Psychology and Religion

[The difference between Yahweh of the Old Testament and the Gnostic Demiurge.]

The character thus revealed fits a personality who can only convince himself that he exists through his relation to an object. Such dependence on the object is absolute when the subject is totally lacking in self-reflection and therefore has no insight into himself.

It is as if he existed only by reason of the fact that he has an object which assures him that he is really there. If Yahweh, as we would expect of a sensible human being, were really conscious of himself, he would, in view of the true facts of the case, at least have put an end to the panegyrics on his justice. But he is too unconscious to be moral. Morality presupposes consciousness.

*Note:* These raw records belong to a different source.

## amorphous Sb30As45Te25
ML-r²SCAN with HSE06's shift results
remark: a learned potential made the glass; this method failed a lab check
predicted optical band gap (Tauc): 0.44 eV

## amorphous antimony-tellurium-selenium (11 at.% Sb, 32 at.% Te and 57 at.% Se)
ML-r²SCAN with HSE06's shift results
remark: a learned potential made the glass; this method failed a lab check
predicted optical band gap (Tauc): 0.81 eV

## amorphous silicon-phosphorus-tellurium-selenium (27 at.% Si, 32 at.% P, 8 at.% Te and 33 at.% Se)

By this I do not mean to say that Yahweh is imperfect or evil, like a Gnostic demiurge. He is everything in its totality; therefore, among other things, he is total justice, and also its total opposite.

At least this is the way he must be conceived if one is to form a unified picture of his character. We must only remember that what we have sketched is no more than an anthropomorphic picture which is not even particularly easy to visualize.

From the way the divine nature expresses itself we can see that the individual qualities are not adequately related to one another, with the result that they fall apart into mutually contradictory acts.

For instance, Yahweh regrets having created human beings, although in his omniscience he must have known all along what would happen to them. ~Carl Jung, Psychology and Religion, Answer to Job, Page 372, Paragraph 575.